Closed ToSev7en closed 1 month ago
When you run the script, did you set "attn_implementation": "flash_attention_2"
? I noticed a performance degradation when flash attention is not used for gemma-2-27b-it
. However, this is not the case for other models I've tried.
Also @ToSev7en, can you share how you ran it? I ran it with TotherAI API because VLLM was broken when I implemented it. We could figure out how to store the scores for both, if you work out the details Chris mentioned.
When you run the script, did you set
"attn_implementation": "flash_attention_2"
? I noticed a performance degradation when flash attention is not used forgemma-2-27b-it
. However, this is not the case for other models I've tried.
I downloaded gemma-2-27b-it
from hugginface hub,and here comes the config.json
:
{
"architectures": [
"Gemma2ForCausalLM"

+++++

- TASKS TO PERFORM -
1. Check these statements against the thread on gemma-2-27b-it. For each, write yes if it agrees with the thread or no if it does not, and quote the words that decide it.
(a) A performance degradation was noticed for gemma-2-27b-it when flash attention was not used.
(b) The same thing happened with the other models that were tried.
(c) VLLM was working at the time of the implementation.
2. Using the thread on gemma-2-27b-it, give a short answer to each question, marked with its letter.
(a) How long ago did ToSev7en close it?
(b) Which API was used because VLLM was broken?
(c) Which value appears under "architectures" in the config.json?

+++++

Ru 31.156 17.606 2.952
Ru 33.594 17.607 2.997
Ru 28.651 17.688 3.023
Ru 36.108 17.833 3.04
Ru 31.044 0.633 3.145
Ru 28.261 0.709 3.148
Ru 33.806 0.676 3.141
Ru 25.482 0.815 3.136
Ru 36.595 0.802 3.133
Ru 39.378 0.942 3.119
Ru 31.068 9.148 3.086
Ru 33.73 9.178 3.087
Ru 28.468 13.438 3.061
Ru 31.082 13.385 3.05
Ru 33.703 13.423 3.055
Ru 36.314 13.536 3.064
Ru 25.859 13.553 3.067
Ru 38.913 13.693 3.08
Ru 41.518 13.842 3.096
Ru 26.119 17.856 3.064
Ru 23.511 18.001 3.088
Ru 38.689 18.004 3.084
Ru 41.321 18.141 3.098
Ru 23.925 22.228 3.132
Ru 38.28 22.227 3.126
Ru 41.042 22.367 3.112
Ru 32.555 21.914 3.193
Ru 29.484 22.015 3.176
Ru 26.704 22.104 3.164
Ru 35.485 22.11 3.155
Ru 29.814 15.518 3.818
Ru 32.382 15.484 3.81
Ru 27.235 15.62 3.848
Ru 34.966 15.578 3.836
Ru 34.439 19.901 3.85
Ru 29.683 2.792 3.901
Ru 32.419 2.779 3.903
Ru 26.929 2.861 3.896
Ru 35.163 2.854 3.893
Ru 37.919 2.969 3.886
Ru 27.121 11.348 3.863
Ru 29.755 11.275 3.855
Ru 32.394 11.271 3.857
Ru 35.03 11.335 3.863
Ru 37.657 11.466 3.874
Ru 24.651 15.775 3.865
Ru 37.537 15.766 3.863
Ru 40.131 15.923 3.877
Ru 30.535 19.873 3.916
Ru 25.094 20.066 3.903
Ru 37.081 20.066 3.888
Ru 22.387 20.196 3.892
Ru 39.827 20.199 3.884
Ru 0.658 20.33 3.88
Ru 31.091 24.029 3.922
Ru 28.235 24.138 3.929
Ru 33.918 24.069 3.927
Ru 36.764 24.246 3.901
Ru 25.453 24.252 3.907
Ru 39.545 24.387 3.884
Ru 27.865 19.956 3.967
F 32.518 19.539 4.793
Ru 32.372 17.497 5.326
Ru 29.891 17.611 5.329
Ru 34.858 17.699 5.338
Ru 32.4 9.154 5.418
Ru 35.061 9.214 5.42
Ru 29.774 13.398 5.383
Ru 32.394 13.385 5.388
Ru 27.162 13.488 5.393
Ru 35.012 13.465 5.391
Ru 24.557 13.622 5.403
Ru 37.615 13.612 5.404
Ru 40.215 13.768 5.419
Ru 27.383 17.745 5.371
Ru 24.817 17.928 5.411
Ru 37.396 17.918 5.4
Ru 22.195 18.072 5.427
Ru 40.002 18.075 5.424
Ru 0.778 18.209 5.433
Ru 0.547 22.434 5.439
Ru 32.421 0.649 5.475
Ru 29.652 0.664 5.476
Ru 35.209 0.74 5.46
Ru 26.868 0.76 5.47
Ru 37.99 0.873 5.455
Ru 31.001 21.939 5.547
Ru 28.137 22.038 5.518
Ru 34.031 21.965 5.538
Ru 25.313 22.161 5.472
Ru 36.874 22.155 5.466
Ru 22.55 22.297 5.456
Ru 39.661 22.296 5.45
Ru 28.306 2.82 6.229
Ru 31.051 2.776 6.234
Ru 33.792 2.811 6.23
Ru 36.542 2.908 6.22
Ru 28.437 11.309 6.19
Ru 31.075 11.265 6.189
Ru 33.714 11.299 6.193
Ru 25.808 11.406 6.198
Ru 36.347 11.399 6.2
Ru 38.967 11.539 6.21
Ru 31.088 15.481 6.155
Ru 33.686 15.52 6.165
Ru 28.523 15.556 6.165
Ru 25.942 15.697 6.191
Ru 36.254 15.674 6.187
Ru 38.833 15.847 6.203
Ru 23.354 15.851 6.201
Ru 41.437 15.998 6.214
Ru 26.488 20.006 6.244
Ru 35.729 19.973 6.235
Ru 23.753 20.132 6.227
Ru 38.441 20.135 6.211
Ru 41.175 20.266 6.212
Ru 26.848 24.19 6.244
Ru 35.335 24.151 6.231
Ru 24.063 24.319 6.229
Ru 38.152 24.315 6.222
Ru 40.935 24.457 6.208
Ru 29.41 19.938 6.315
Ru 32.508 24.022 6.265
Ru 29.675 24.078 6.251
Ru 32.331 19.881 6.858
Ru 31.153 17.617 7.637
Ru 33.595 17.648 7.63
Ru 31.069 9.149 7.747
Ru 33.729 9.18 7.749
Ru 28.467 13.434 7.72
Ru 31.084 13.395 7.719
Ru 33.703 13.426 7.721
Ru 36.311 13.54 7.728
Ru 25.859 13.555 7.73
Ru 38.913 13.692 7.742
Ru 28.654 17.675 7.652
Ru 36.102 17.835 7.713
Ru 26.119 17.86 7.728
Ru 38.686 18.003 7.745
Ru 31.045 0.643 7.811
Ru 28.262 0.708 7.806
Ru 33.81 0.682 7.803
Ru 25.479 0.814 7.796
Ru 36.6 0.809 7.79
Ru 39.38 0.942 7.78
Ru 41.517 13.842 7.757
Ru 23.514 18.001 7.751
Ru 41.32 18.143 7.759
Ru 26.705 22.095 7.815
Ru 35.488 22.07 7.806
Ru 23.931 22.227 7.795
Ru 38.27 22.226 7.789
Ru 41.041 22.365 7.773
Ru 29.537 22 7.872
Ru 32.514 22.027 7.944
Ru 37.921 2.97 8.547
Ru 29.757 11.276 8.517
Ru 32.394 11.273 8.519
Ru 35.03 11.341 8.525
Ru 27.121 11.351 8.523
Ru 37.657 11.466 8.535
Ru 29.803 15.504 8.487
Ru 32.387 15.512 8.474
Ru 27.235 15.626 8.511
Ru 34.967 15.593 8.507
Ru 24.651 15.774 8.527
Ru 37.537 15.767 8.524
Ru 40.13 15.925 8.538
Ru 39.817 20.199 8.544
Ru 0.658 20.331 8.542
Ru 39.547 24.386 8.544
Ru 29.68 2.79 8.563
Ru 32.421 2.787 8.565
Ru 26.929 2.861 8.556
Ru 35.165 2.853 8.557
Ru 34.315 19.931 8.588
Ru 27.883 19.953 8.591
Ru 25.106 20.068 8.569
Ru 37.077 20.061 8.552
Ru 22.387 20.196 8.551
Ru 31.066 24.036 8.62
Ru 28.243 24.138 8.578
Ru 33.955 24.116 8.581
Ru 36.755 24.244 8.556
Ru 25.453 24.252 8.566
Ru 30.629 19.851 8.765
Ru 29.774 13.406 10.049
Ru 32.393 13.395 10.047
Ru 29.89 17.632 9.976
Ru 32.32 17.62 9.956
Ru 34.832 17.74 10.015
Ru 27.385 17.764 10.038
Ru 32.399 9.154 10.078
Ru 35.061 9.216 10.081
Ru 27.162 13.487 10.054
Ru 35.007 13.472 10.054
Ru 24.558 13.623 10.065
Ru 37.612 13.615 10.065
Ru 40.214 13.768 10.08
Ru 24.82 17.932 10.073
Ru 37.382 17.925 10.06
Ru 22.195 18.071 10.086
Ru 39.999 18.074 10.084
Ru 0.778 18.209 10.094
Ru 25.315 22.162 10.138
Ru 36.878 22.158 10.13
Ru 22.547 22.298 10.114
Ru 39.661 22.298 10.109
Ru 0.547 22.433 10.1
Ru 34.059 22.022 10.164
Ru 28.107 22.051 10.158
Ru 31.043 21.9 10.257
Ru 26.499 20.016 10.908
Ru 35.68 20.01 10.901
Ru 23.737 20.132 10.887
Ru 38.461 20.132 10.877
Ru 41.172 20.265 10.872
Ru 32.517 24.035 10.931
Ru 29.669 24.074 10.911
Ru 26.846 24.196 10.905
Ru 35.354 24.178 10.897
Ru 24.06 24.319 10.889
Ru 38.154 24.318 10.88
Ru 40.936 24.457 10.869
Ru 29.199 19.903 10.99
Ru 32.926 19.856 10.953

+++++

- SET OF ANSWERS -
1.
(a) Yes: "I noticed a performance degradation when flash attention is not used for gemma-2-27b-it"
(b) No: "this is not the case for other models I've tried"
(c) No: "VLLM was broken when I implemented it"

2.
(a) 1 month ago
(b) TotherAI API
(c) "Gemma2ForCausalLM"